G7 industrial slump deepest since WW2
Tuesday, February 10, 2009 at 05:24PM
Simon Ward

Industrial output in the Group of Seven (G7) major economies fell an estimated 12% between February and December last year, based on data for six of the seven countries (Canada has yet to publish for December). This is equal to the peak-to-trough decline during the 1974-75 recession – see first chart.

Business surveys signal a further fall in output in early 2009, implying the current G7 industrial slump will soon be the deepest since World War 2.

For a longer perspective, the second chart shows estimated annual average growth rates of G7 industrial output back to the late nineteenth century.
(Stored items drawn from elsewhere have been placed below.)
{"compound": "Cs6ZnSnS6", "space_group": "Cm, No. 8", "system": "-1.2% isotropic strain within the (100) plane", "method": "PBEsol", "strain-induced change in total energy [meV/atom]": 0.966, "average of the two in-plane principal stresses (tension taken as positive) [GPa]": -0.328}
{"compound": "In6GaAlN8", "space_group": "P3m1, No. 156", "system": "uniaxial [0001] strain of -4.5%, laterally clamped", "method": "PBEsol", "remark": "doubtful", "strain-induced change in total energy [meV/atom]": 24.34}
{"compound": "SrAl2ZrO6", "space_group": "Imm2", "system": "+1.6% biaxial strain in the (001) plane", "method": "MACE-MPA-0 (machine-learned potential)", "strain-induced change in total energy [meV/atom]": 5.125, "average of the two in-plane principal stresses (tension taken as positive) [GPa]": 4.686}
{"compound": "TaNbCN", "space_group": "Pmm2, No. 25", "system": "-1% axial strain in the [010] direction", "method": "PET-OMat-S (machine-learned potential)", "strain-induced change in total energy [meV/atom]": 2.489, "uniaxial stress (tension positive) [GPa]": -7.120}
{"compound": "CaB6 (calcium hexaboride)", "space_group": "Pm-3m, No. 221", "system": "-1.5% axial strain in the [001] direction", "method": "r2SCAN+D3(BJ)", "strain-induced change in total energy [meV/atom]": 3.282, "uniaxial stress (tension positive) [GPa]": -6.989}
{"compound": "ordered W0.75Mo0.25Si2", "space_group": "Cmmm, No. 65", "system": "-0.5% isotropic strain within the (100) plane", "method": "PBE", "strain-induced change in total energy [meV/atom]": 1.273, "average of the two in-plane principal stresses (tension taken as positive) [GPa]": -2.862}
{"compound": "GeSnSe4", "system": "sheet, +2.4% biaxial strain in its plane", "method": "LDA", "remark": "doubtful", "strain-induced change in total energy [meV/atom]": 12.02}
{"compound": "β-quartz silica", "system": "+1% axial strain in the [0001] direction", "method": "PBEsol", "strain-induced change in total energy [meV/atom]": 0.411, "uniaxial stress (tension positive) [GPa]": 0.967}
{"compound": "AgBiCrMoO8", "space_group": "I-4", "system": "-2% biaxial strain in the (110) plane", "method": "PBE", "strain-induced change in total energy [meV/atom]": 3.539, "average of the two in-plane principal stresses (tension taken as positive) [GPa]": -2.188}
{"compound": "y-yttrium pyrosilicate", "system": "-1% axial strain in the [100] direction", "method": "PET-OMat-S (machine-learned potential)", "strain-induced change in total energy [meV/atom]": 0.455, "uniaxial stress (tension positive) [GPa]": -1.082}
{"compound": "CoAl4", "space_group": "I4/m", "system": "+0.8% uniaxial strain along [001]", "method": "EAM (force field)", "strain-induced change in total energy [meV/atom]": 0.275, "uniaxial stress (tension positive) [GPa]": 0.715}
{"compound": "4H-SiC", "space_group": "P63mc", "system": "+2.25% biaxial strain in the (0001) plane, other dimensions held", "method": "vdW-DF-C09", "strain-induced change in total energy [meV/atom]": 19.03, "average of the two in-plane principal stresses (tension taken as positive) [GPa]": 12.14}
{"compound": "HfPtS4", "space_group": "P2/m, No. 10", "system": "+1.5% isotropic strain within the (100) plane", "method": "r2SCAN+D3(BJ)", "strain-induced change in total energy [meV/atom]": 4.446, "average of the two in-plane principal stresses (tension taken as positive) [GPa]": 2.279}
{"compound": "Fe3C (iron carbide)", "space_group": "Pnma, No. 62", "system": "+0.75% isotropic strain within the (100) plane", "method": "MACE-MPA-0 (machine-learned potential)", "strain-induced change in total energy [meV/atom]": 1.201, "average of the two in-plane principal stresses (tension taken as positive) [GPa]": 2.724}
{"compound": "TaNb3N4", "space_group": "P-6m2", "system": "+1.5% biaxial strain in the (10-10) plane, other dimensions held", "method": "MACE-MPA-0 (machine-learned potential)", "strain-induced change in total energy [meV/atom]": 12.09, "average of the two in-plane principal stresses (tension taken as positive) [GPa]": 11.57}
{"compound": "GdCo4B4", "space_group": "P42/nmc", "system": "+2.4% uniaxial strain along [110], other dimensions held", "method": "MACE-MPA-0 (machine-learned potential)", "strain-induced change in total energy [meV/atom]": 6.841, "uniaxial stress (tension positive) [GPa]": 9.249}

Computed values

formula  symmetry  method  result
FeNi$_{3}$Pd  P-1  EAM (force field)  isotropic shear modulus μ (Hill approximation) 50.17 GPa; Hill Young's modulus E$_{H}$ 135.1 GPa; Poisson's ratio from the Hill-averaged bulk and shear moduli 0.347; polycrystalline longitudinal elastic wave velocity v$_{l}$ 4.772 km/s; transverse elastic wave velocity in the polycrystal 2.310 km/s; Debye temperature (elastic) 338.1 K
monoclinic Ta2V2GaGe  C2/m, No. 12  PET-OMat-S (machine-learned potential)  isotropic shear modulus μ (Hill approximation) 88.49 GPa; Hill Young's modulus E$_{H}$ 228.4 GPa; E$_{mix}$ (ref. TaVGa and TaVGe, both Imma) -8.896 meV atom⁻¹; Poisson's ratio from the Hill-averaged bulk and shear moduli 0.291; polycrystalline longitudinal elastic wave velocity v$_{l}$ 5.238 km/s; transverse elastic wave velocity in the polycrystal 2.845 km/s
Ga$_{4}$ScZr  Imm2  PET-OMAD-S (machine-learned potential)  isotropic shear modulus μ (Hill approximation) 55.80 GPa; Hill Young's modulus E$_{H}$ 139.7 GPa; Poisson's ratio from the Hill-averaged bulk and shear moduli 0.252; polycrystalline longitudinal elastic wave velocity v$_{l}$ 5.011 km/s; transverse elastic wave velocity in the polycrystal 2.887 km/s; Debye temperature (elastic) 370.0 K
Pd$_{2}$Sn  P-62m  PET-OMAD-S (machine-learned potential)  isotropic shear modulus μ (Hill approximation) 48.70 GPa; Hill Young's modulus E$_{H}$ 131.7 GPa; C$_{11}$ 235.4 GPa; C$_{12}$ 138.8 GPa; C$_{13}$ 118.9 GPa; C$_{33}$ 156.9 GPa
Ir$_{4}$Ru  R-3m  PET-OMAD-S (machine-learned potential)  isotropic shear modulus μ (Hill approximation) 255.8 GPa; Hill Young's modulus E$_{H}$ 624.7 GPa; C$_{11}$ 736.2 GPa; C$_{12}$ 204.2 GPa; C$_{13}$ 183.9 GPa; C$_{33}$ 745.5 GPa
Ga$_{2}$In$_{3}$N$_{5}$  R3m  GFN1-xTB (tight binding)  isotropic shear modulus μ (Hill approximation) 36.40 GPa; Hill Young's modulus E$_{H}$ 95.44 GPa; C$_{11}$ 133.9 GPa; C$_{12}$ 58.42 GPa; C$_{13}$ 55.79 GPa; C$_{33}$ 150.6 GPa
CoV$_{5}$  Cmmm  PET-OMat-S (machine-learned potential)  isotropic shear modulus μ (Hill approximation) 51.67 GPa; Hill Young's modulus E$_{H}$ 142.0 GPa; Poisson's ratio from the Hill-averaged bulk and shear moduli 0.374; polycrystalline longitudinal elastic wave velocity v$_{l}$ 6.163 km/s; transverse elastic wave velocity in the polycrystal 2.761 km/s; Debye temperature (elastic) 396.3 K
Al$_{6}$Cu$_{3}$NiPt$_{6}$  I4mm  PET-OMat-S (machine-learned potential)  isotropic shear modulus μ (Hill approximation) 49.92 GPa; Hill Young's modulus E$_{H}$ 134.2 GPa; frequency of the highest optical mode at Γ in the computed cell 403.7 cm⁻¹; E$_{mix}$ (ref. Pt$_{3}$Cu$_{2}$Al$_{3}$ and Pt$_{3}$Ni$_{2}$Al$_{3}$, both P4mm) -14.94 meV atom⁻¹; Poisson's ratio from the Hill-averaged bulk and shear moduli 0.344; polycrystalline longitudinal elastic wave velocity v$_{l}$ 4.296 km/s
CaMg5Ag2  Immm  PET-OMat-S (machine-learned potential)  isotropic shear modulus μ (Hill approximation) 17.30 GPa; Hill Young's modulus E$_{H}$ 44.94 GPa; Poisson's ratio from the Hill-averaged bulk and shear moduli 0.299; polycrystalline longitudinal elastic wave velocity v$_{l}$ 4.232 km/s; transverse elastic wave velocity in the polycrystal 2.268 km/s; Debye temperature (elastic) 264.1 K
Rh$_{3}$Ru$_{4}$  P6$_{3}$/m  PET-OMat-S (machine-learned potential)  isotropic shear modulus μ (Hill approximation) 141.4 GPa; Hill Young's modulus E$_{H}$ 361.9 GPa; C$_{11}$ 475.1 GPa; C$_{12}$ 164.5 GPa; C$_{13}$ 163.1 GPa; C$_{33}$ 535.2 GPa
HfZrCSb  P-3m1  MACE-MPA-0 (machine-learned potential)  isotropic shear modulus μ (Hill approximation) 79.34 GPa; Hill Young's modulus E$_{H}$ 205.3 GPa; C$_{11}$ 256.1 GPa; C$_{12}$ 114.5 GPa; C$_{13}$ 123.4 GPa; C$_{33}$ 257.6 GPa
AuCuO$_{4}$Rb$_{10}$Te$_{2}$  I4/mmm  MACE-MPA-0 (machine-learned potential)  isotropic shear modulus μ (Hill approximation) 9.98 GPa; Hill Young's modulus E$_{H}$ 25.73 GPa; frequency of the highest optical mode at Γ in the computed cell 620.4 cm⁻¹; E$_{mix}$ (ref. Rb$_{5}$CuO$_{2}$Te and Rb$_{5}$AuO$_{2}$Te, both P4/mmm) 0.029 meV atom⁻¹; Poisson's ratio from the Hill-averaged bulk and shear moduli 0.290; polycrystalline longitudinal elastic wave velocity v$_{l}$ 2.941 km/s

The underlying country statistics were assembled from various sources, including an Economist publication One Hundred Years of Economic Statistics.

If annual average G7 output in 2009 were to equal the December level, it would be 9% lower than in 2008 (red line in chart). This would be the largest annual decline since 1938, when the "Roosevelt recession" in the US led to a 10% drop.

However, the current downturn would have to extend hugely in magnitude and duration to be comparable with the depression of the early 1930s. G7 industrial output plunged for three successive years – 9% in 1930, 13% in 1931 and 10% in 1932.

The third chart shows annual rates of change of G7 output and inflation-adjusted broad and narrow money supply measures. While G7 activity will slide further in early 2009, strengthening real money growth continues to offer hope of an improvement in economic trends later in the year.